WHAT TO DO » Write out the lines from the top of the material through the line with "the lattice parameters", exactly and with nothing added.

RECORDS PROVIDED »

================

First-principles data

Formula	Space group	System	Functional	Remark	Result	measured
Li2ZnBr2I2	P1, no. 1	-	GGA-PBEsol	-	static dielectric constant ε0 5.5	-
Ir-Rh compound IrRh4	I4/m, no. 87	-	SCAN	-	DOS near EF (about ±0.2 eV) 1.187 states/eV per atom	-
C20H28Se4	P-1, no. 2	at the lattice parameters of C20H28S4	rVV10	doubtful: the cell isn't fully relaxed	calculated electronic band gap 0.79 eV	-
Pt-Cu-Al compound Pt3Cu2Al	Cmmm, no. 65	-	HISS	-	calculated electronic band gap 0.00 eV	-
Ge7Si6C3	R3m, no. 160	under 12 GPa	MACE-MPA-0 (machine-learned potential)	-	volume per atom 15.9 Å^3/atom	-
tungsten chromium platinum phosphide WCr2PtP	P4/mmm, no. 123	-	TM	-	volume per atom 15.4 Å^3/atom	-
Ni3Sn-type Ni3In	-	-	GGA-PBEsol	-	volume per atom 12.5 Å^3/atom	-
Zn5Te2SSe2	P1, no. 1	P1 ordered phase, 50% dissimilar pairs	HSE	-	calculated electronic band gap 2.21 eV	-
Pb2Sc2O5	C2/m	-	GGA-PBEsol	-	formation enthalpy -2.41 eV/atom	-
Mg-Sc-Bi compound MgScBi	P4/nmm, no. 129	-	HSE	doubtful: it includes the strain energy of another functional's geometry	formation enthalpy -0.48 eV/atom	-
Sc-Zr-Ag compound Sc4ZrAg	P4/mmm, no. 123	-	PET-OMat-S (machine-learned potential)	-	volume per atom 23.0 Å^3/atom	-
calcium rhenium oxide Ca3Re2O7	I4/mmm, no. 139	-	vdW-DF-cx	doubtful: it includes the strain energy of another functional's geometry	formation enthalpy -2.40 eV/atom	-
Hf2TeSeH2Br2	Pm, no. 6	-	DD-RSH-CAM	-	calculated electronic band gap 2.42 eV	-
titanium rhodium zinc germanide TiRh4Zn2Ge	P4/mmm, no. 123	under biaxial strain of -2% in the (001) plane	GGA-PBEsol	-	DOS near EF (about ±0.2 eV) 0.241 states/eV per atom; average in-plane stress (tensile positive) -2.772 GPa	-
CBrN	I4mm, no. 107	-	rVV10	without LO-TO splitting	highest Γ-point phonon frequency 2160 cm^-1	CBrN (Pmmn): highest zone-centre phonon 2190 cm⁻¹ (polycrystal, 78 K, Raman)
NaLiV2Se3S	C2/m	-	r²SCAN	-	volume per atom 17.3 Å^3/atom	-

================

TASK RESULT »
First-principles data

Formula	Space group	System	Functional	Remark	Result	measured
Li2ZnBr2I2	P1, no. 1	-	GGA-PBEsol	-	static dielectric constant ε0 5.5	-
Ir-Rh compound IrRh4	I4/m, no. 87	-	SCAN	-	DOS near EF (about ±0.2 eV) 1.187 states/eV per atom	-
C20H28Se4	P-1, no. 2	at the lattice parameters of C20H28S4	rVV10	doubtful: the cell isn't fully relaxed	calculated electronic band gap 0.79 eV	-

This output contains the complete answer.